Key Differences Between One-Sided and Two-Sided Limits

1. What They Mean:

   • One-Sided Limit: This is when we look at what value a function gets close to as we come from one side:
     • Left-Hand Limit: This is written as $\lim_{x \to a^-} f(x)$. It shows the value as we approach from the left.
     • Right-Hand Limit: This one is written as $\lim_{x \to a^+} f(x)$. It shows the value as we come from the right.
   • Two-Sided Limit: This is when we check both sides.

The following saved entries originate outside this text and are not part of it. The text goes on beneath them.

Al 4.799 1.683 12.971
Al 9.597 3.367 12.971
Al 0.553 5.055 12.971
Al 5.357 6.745 12.956
Al 10.153 8.426 12.97
Al 1.106 10.109 12.971
Al 5.907 11.798 12.971
Al 2.399 0.837 14.068
Al 9.323 0.839 14.06
Al 0.273 2.526 14.068
Al 7.197 2.527 14.06
Al 5.079 4.219 14.052
Al 11.998 4.214 14.067
Al 2.961 5.902 14.051
Al 9.878 5.898 14.067
Al 0.832 7.581 14.06
Al 7.753 7.58 14.068
Al -1.294 9.27 14.06
Al 5.627 9.268 14.068
Al 3.507 10.956 14.066
Al 10.433 10.961 14.052
Al 1.388 12.64 14.067
Al 8.315 12.644 14.052
H 9.219 3.61 17.034
H 2.037 8.61 17.026
H 0.409 10.497 17.033
C 9.472 1.464 17.113
H 10.561 1.512 17.054
C 8.72 2.642 17.111
C 0.967 8.409 17.102
C 0.054 9.467 17.112
C 8.828 0.223 17.199
C 7.324 2.578 17.182
H 6.737 3.498 17.186
H 1.219 6.262 17.189
C 0.506 7.089 17.191
C -1.317 9.205 17.201
H -2.029 10.033 17.218
H 6.28 12.787 17.201
C 7.434 0.161 17.281
H 5.592 1.289 17.317
C 6.683 1.336 17.27
H -1.22 5.799 17.348
C -0.864 6.83 17.289
C -1.775 7.885 17.292
H 3.798 12.677 17.337
H 10.998 7.685 17.353

A slab (Al88C12H12Ti24), relaxed in rev-vdW-DF2 with the first 64 atoms held:
136
Lattice="13.8447 0 0 -3.1364 13.4847 0 0 0 27.5" pbc="T T F"
Al 2.4 0.843 6
Al 9.322 0.843 6
Al 0.277 2.528 6
Al 7.2 2.528 6
Al 5.077 4.214 6
Al 11.999 4.214 6
Al 2.954 5.9 6
Al 9.877 5.9 6
Al 0.832 7.585 6
Al 7.754 7.585 6
Al -1.291 9.271 6
Al 5.631 9.271 6
Al 3.509 10.956 6
Al 10.431 10.956 6
Al 1.386 12.642 6
Al 8.309 12.642 6
Al 0 0 7.355
Ti 6.922 0 7.355
Al 4.8 1.686 7.355
Ti 11.722 1.686 7.355
Ti 2.677 3.371 7.355
Al 9.599 3.371 7.355
Al 0.554 5.057 7.355
Ti 7.477 5.057 7.355
Ti -1.568 6.742 7.355
Al 5.354 6.742 7.355
Ti 3.232 8.428 7.355
Al 10.154 8.428 7.355
Al 1.109 10.114 7.355
Ti 8.031 10.114 7.355
Ti -1.014 11.799 7.355
Al 5.909 11.799 7.355
Al 2.4 0.843 8.71
Al 9.322 0.843 8.71
Al 0.277 2.528 8.71
Al 7.2 2.528 8.71
Al 5.077 4.214 8.71
Al 11.999 4.214 8.71
Al 2.954 5.9 8.71
Al 9.877 5.9 8.71
Al 0.832 7.585 8.71
Al 7.754 7.585 8.71
Al -1.291 9.271 8.71
Al 5.631 9.271 8.71
Al 3.509 10.956 8.71
Al 10.431 10.956 8.71
Al 1.386 12.642 8.71
Al 8.309 12.642 8.71
Ti 0 0 10.066
Al 6.922 0 10.066
Ti 4.8 1.686 10.066
Al 11.722 1.686 10.066
Al 2.677 3.371 10.066
Ti 9.599 3.371 10.066
Ti 0.554 5.057 10.066
Al 7.477 5.057 10.066
Al -1.568 6.742 10.066
Ti 5.354 6.742 10.066
Al 3.232 8.428 10.066
Ti 10.154 8.428 10.066
Ti 1.109 10.114 10.066
Al 8.031 10.114 10.066
Al -1.014 11.799 10.066
Ti 5.909 11.799 10.066
Al 2.401 0.843 11.417
Al 9.322 0.842 11.404
Al 0.277 2.53 11.418
Al 7.199 2.528 11.404
Al 5.077 4.214 11.411
Al 11.999 4.214 11.419
Al 2.954 5.9 11.411
Al 9.876 5.899 11.419
Al 0.832 7.585 11.404
Al 7.755 7.585 11.417
Al -1.292 9.271 11.404
Al 5.631 9.272 11.418
Al 3.508 10.956 11.419
Al 10.431 10.956 11.411
Al 1.386 12.641 11.419
Al 8.308 12.642 11.412
Ti 6.926 0.006 12.78
Ti 11.72 1.683 12.778
Ti 2.676 3.371 12.786
Ti 7.474 5.055 12.778
Ti -1.564 6.748 12.78
Ti 3.23 8.425 12.778
Ti 8.031 10.113 12.786
Ti -1.016 11.797 12.778
Al 0.002 0.003 12.956
Al 4.798 1.683 12.971
Al 9.596 3.367 12.97
Al 0.552 5.055 12.971
Al 5.356 6.745 12.956
Al 10.153 8.426 12.971
Al 1.105 10.11 12.971
Al 5.906 11.798 12.971
Al 2.398 0.837 14.068
Al 9.322 0.84 14.06
Al 0.272 2.525 14.068
Al 7.196 2.528 14.059
Al 5.077 4.219 14.052
Al 11.997 4.213 14.067
Al 2.959 5.902 14.052
Al 9.876 5.897 14.067
Al 0.831 7.582 14.06
Al 7.752 7.58 14.068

The limit exists if both one-sided limits give the same number:
     • We write it as $\lim_{x \to a} f(x) = L$ if $\lim_{x \to a^-} f(x) = \lim_{x \to a^+} f(x) = L$$.

2. When They Exist:

   • A two-sided limit won’t exist if the one-sided limits are different. For example, if we find that $\lim_{x \to a^-} f(x) = 2$ and $\lim_{x \to a^+} f(x) = 3$, then $\lim_{x \to a} f(x)$ does not exist.

3. How We Write Them:

   • We use special notes to show one-sided limits. A superscript (like $^-$ for left or $^+$ for right) tells you which side we mean. Two-sided limits are written simply without showing direction.

Knowing these differences helps us understand limits better and makes it easier to check if functions are continuous.